If there is a silver lining to this, it's what the hackers did not get; according to the statement from Kmart, no personal information, no debit card PIN numbers, no e-mail addresses and no social security numbers were stolen. Nor were any online shoppers put at risk.
Kmart will be offering free credit monitoring protection to any customers who shopped at its stores during the month of September through October 9th.
"Given the criminal nature of this attack, Kmart is working closely with federal law enforcement authorities, our banking partners and IT security firms in this ongoing investigation. We are deploying further advanced software to protect our customers' information," the company said.
As I noted before, Kmart is just the latest brick and mortar retailer to have its systems compromised. Remember when everyone was afraid of using their credit card online? Oh how times have changed.
The two retailers that were hit hardest were Target and The Home Depot.
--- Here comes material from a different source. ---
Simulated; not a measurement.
{"material": "amorphous Si₀.₆Mg₀.₄O₁.₆ on 4H-SiC", "family": "amorphous insulators on GaN and silicon carbide", "design": {"channel": "4H-SiC", "host": "Si", "guest": "Mg", "share": 0.4, "nitrogen": 0}, "what": "one periodic stack of amorphous Si₀.₆Mg₀.₄O₁.₆ and 4H-SiC(0001), with two interfaces", "formula": "Mg17C120H24O81Si146", "method": "Quenched from the melt with the learned potential PET-MAD, and partly relaxed in r²SCAN with the channel's inner planes held. The barriers use this stack's line-up, HSE06 edges for the channel, and dielectric-dependent PBE0 edges for the vibrating glass. The channel is two mirrored halves, whose backs are capped with hydrogen and face each other across a gap.", "check_against_measurements": {"summary": "Barriers for holes were compared with 18 photoemission values from three groups, mostly of simple oxides on GaN. A change of insulator within one group's values was 0.63 eV off, against 1.03 eV for predicting no change, but among the metal oxides alone it was hardly better than predicting no change. Barriers for electrons failed the same check (1.6 eV off, no better than no change), and oxynitrides, the interface's own dipole and the other properties are unchecked.", "properties": {"barrier for holes": {"bar": "missed, with an error in a change of 0.63 eV, where 0.5 was allowed and predicting no change gives 1.03", "least_change_taken_as_resolved": "0.65 eV"}}, "failed": {"barrier for electrons": "an error in a change of 1.63 eV, against a bar of 0.50 and 1.60 for predicting no change"}}, "known_limit": "Against 12 measured cases on GaN and SiC, ten of this method's conduction edges were within about 0.8 eV, as often high as low. MgO's was about 3 eV too low, and that of an oxide of Al and Ti 1.5 eV too high. So a change in the barrier for electrons between insulators was no better than predicting none.", "caveats": ["By our own rule, a cell is partly crystallised if its cations' strongest Bragg peak is over half a perfect crystal's. Glassy ones have 0.15 to 0.4 of it, and some lie between.", "The hybrid's gaps of these glasses can miss those of real films by about 2 eV either way. Silica's is 9.9 eV against a measured 8.9 (Afanas'ev and Stesmans, 2000), and MgO's barriers on GaN are 2.3 eV for holes and 0.1 for electrons, against a measured 1.2 and 2.8 (Supardan and colleagues, 2019)."], "against_photoemission": "This very pair wasn't compared. In the check's SiO₂ on 4H-SiC, the insulator's conduction edge over the channel's valence edge is 0.13 eV above one group's measured value, and the barrier for holes is 0.88 eV above one group's measured value. This design may miss by another amount.", "quench_ps": 13.8, "partly_crystallised": false,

The cyber attack on Target occurred between November 27 and December 15 of last year, and is said to have potentially affected up to an astounding 70 million customers who shopped there and 40 million cards. The hack on The Home Depot took place between April and September of this year and put an ever larger 56 million payment cards at risk.
When Michael's was hacked earlier this year, it put 3 million cards at risk. And earlier this week Dairy Queen revealed that it too was breached, though the exact size and scope has not yet been revealed.
These are not small-time operations we are talking about here; these are some of the biggest retail chains in the country. The fact that they were so ill prepared for situations like this, especially for the ones that had their systems hacked after Target, is shameful.